[Task objective] List everything that, according to the review of a first novel about Scout's childhood, has "an attractive starchiness".

[Supplied passage]
######
A first novel, this is also a first person account of Scout's (Jean Louise) recall of the years that led to the ending of a mystery, the breaking of her brother Jem's elbow, the death of her father's enemy — and the close of childhood years. A widower, Atticus raises his children with legal dispassion and paternal intelligence, and is ably abetted by Calpurnia, the colored cook, while the Alabama town of Maycomb, in the 1930's, remains aloof to their divergence from its tribal patterns. Scout and Jem, with their summer-time companion, Dill, find their paths free from interference — but not from dangers; their curiosity about the imprisoned Boo, whose miserable past is incorporated in their play, results in a tentative friendliness; their fears of Atticus' lack of distinction is dissipated when he shoots a mad dog; his defense of a Negro accused of raping a white girl, Mayella Ewell, is followed with avid interest and turns the rabble whites against him. Scout is the means of averting an attack on Atticus but when he loses the case it is Boo who saves Jem and Scout by killing Mayella's father when he attempts to murder them. The shadows of a beginning for black-white understanding, the persistent fight that Scout carries on against school, Jem's emergence into adulthood, Calpurnia's quiet power, and all the incidents touching on the children's "growing outward" have an attractive starchiness that keeps this southern picture pert and provocative. There is much advance interest in this book; it has been selected by the Literary Guild and Reader's Digest; it should win many friends.
######
[Data section]
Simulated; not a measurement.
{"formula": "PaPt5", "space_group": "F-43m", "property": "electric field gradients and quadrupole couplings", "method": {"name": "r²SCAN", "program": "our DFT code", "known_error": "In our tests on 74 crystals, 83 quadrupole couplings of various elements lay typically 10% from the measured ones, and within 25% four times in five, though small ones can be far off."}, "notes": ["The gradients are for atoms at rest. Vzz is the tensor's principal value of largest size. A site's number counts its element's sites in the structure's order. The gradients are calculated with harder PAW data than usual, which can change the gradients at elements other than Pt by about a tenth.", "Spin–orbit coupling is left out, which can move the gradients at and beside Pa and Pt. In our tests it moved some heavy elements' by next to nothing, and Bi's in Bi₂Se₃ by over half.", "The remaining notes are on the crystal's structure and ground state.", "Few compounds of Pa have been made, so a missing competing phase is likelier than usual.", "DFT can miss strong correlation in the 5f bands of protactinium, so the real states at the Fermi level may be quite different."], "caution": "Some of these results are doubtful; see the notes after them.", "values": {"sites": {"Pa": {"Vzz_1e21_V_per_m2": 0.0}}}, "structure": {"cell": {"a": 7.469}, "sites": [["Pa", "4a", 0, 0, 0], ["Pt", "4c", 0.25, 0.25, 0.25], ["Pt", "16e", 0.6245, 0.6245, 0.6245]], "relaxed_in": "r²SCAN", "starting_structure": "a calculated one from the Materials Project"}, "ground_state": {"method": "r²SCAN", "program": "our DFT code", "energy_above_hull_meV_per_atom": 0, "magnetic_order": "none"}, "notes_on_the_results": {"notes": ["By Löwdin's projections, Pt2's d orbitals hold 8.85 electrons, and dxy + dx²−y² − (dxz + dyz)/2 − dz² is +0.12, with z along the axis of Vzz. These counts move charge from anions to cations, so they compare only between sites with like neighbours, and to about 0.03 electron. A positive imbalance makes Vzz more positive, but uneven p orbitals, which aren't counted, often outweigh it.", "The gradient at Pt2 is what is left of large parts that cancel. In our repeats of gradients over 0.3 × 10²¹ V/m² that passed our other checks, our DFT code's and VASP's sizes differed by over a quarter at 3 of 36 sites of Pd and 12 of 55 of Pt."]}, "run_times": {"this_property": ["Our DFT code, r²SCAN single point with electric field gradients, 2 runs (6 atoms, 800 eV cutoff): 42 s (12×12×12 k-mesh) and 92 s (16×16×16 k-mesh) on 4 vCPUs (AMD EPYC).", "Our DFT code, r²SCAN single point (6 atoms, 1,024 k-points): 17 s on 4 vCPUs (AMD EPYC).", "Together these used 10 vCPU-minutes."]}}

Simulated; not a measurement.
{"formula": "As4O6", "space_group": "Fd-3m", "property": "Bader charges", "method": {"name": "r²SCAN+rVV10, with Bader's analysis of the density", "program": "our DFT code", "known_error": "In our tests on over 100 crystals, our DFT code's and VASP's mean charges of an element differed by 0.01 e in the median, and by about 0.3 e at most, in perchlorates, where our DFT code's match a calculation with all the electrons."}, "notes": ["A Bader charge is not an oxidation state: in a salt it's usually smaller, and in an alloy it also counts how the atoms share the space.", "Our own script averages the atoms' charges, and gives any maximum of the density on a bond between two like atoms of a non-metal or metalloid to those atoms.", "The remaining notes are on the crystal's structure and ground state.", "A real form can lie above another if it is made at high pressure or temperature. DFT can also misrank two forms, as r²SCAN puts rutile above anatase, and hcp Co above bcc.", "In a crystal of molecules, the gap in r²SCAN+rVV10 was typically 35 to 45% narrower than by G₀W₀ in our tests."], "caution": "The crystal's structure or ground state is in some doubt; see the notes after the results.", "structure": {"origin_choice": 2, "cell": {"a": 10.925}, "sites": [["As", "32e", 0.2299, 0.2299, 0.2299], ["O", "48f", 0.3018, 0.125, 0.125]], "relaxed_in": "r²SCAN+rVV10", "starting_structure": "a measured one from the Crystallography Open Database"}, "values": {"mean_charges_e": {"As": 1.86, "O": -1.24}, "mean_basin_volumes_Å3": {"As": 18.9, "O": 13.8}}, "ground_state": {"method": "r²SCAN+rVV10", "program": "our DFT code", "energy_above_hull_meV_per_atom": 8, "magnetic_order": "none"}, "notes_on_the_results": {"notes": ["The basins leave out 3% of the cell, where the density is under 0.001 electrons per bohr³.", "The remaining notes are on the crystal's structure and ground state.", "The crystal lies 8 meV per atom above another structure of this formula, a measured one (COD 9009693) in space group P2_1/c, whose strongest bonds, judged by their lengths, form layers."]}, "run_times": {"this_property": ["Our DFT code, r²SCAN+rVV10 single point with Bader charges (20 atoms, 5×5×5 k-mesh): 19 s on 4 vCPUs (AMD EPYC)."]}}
######
[Solution below]
- The shadows of a beginning for black-white understanding
- The persistent fight that Scout carries on against school
- Jem's emergence into adulthood
- Calpurnia's quiet power
- All the incidents touching on the children's "growing outward"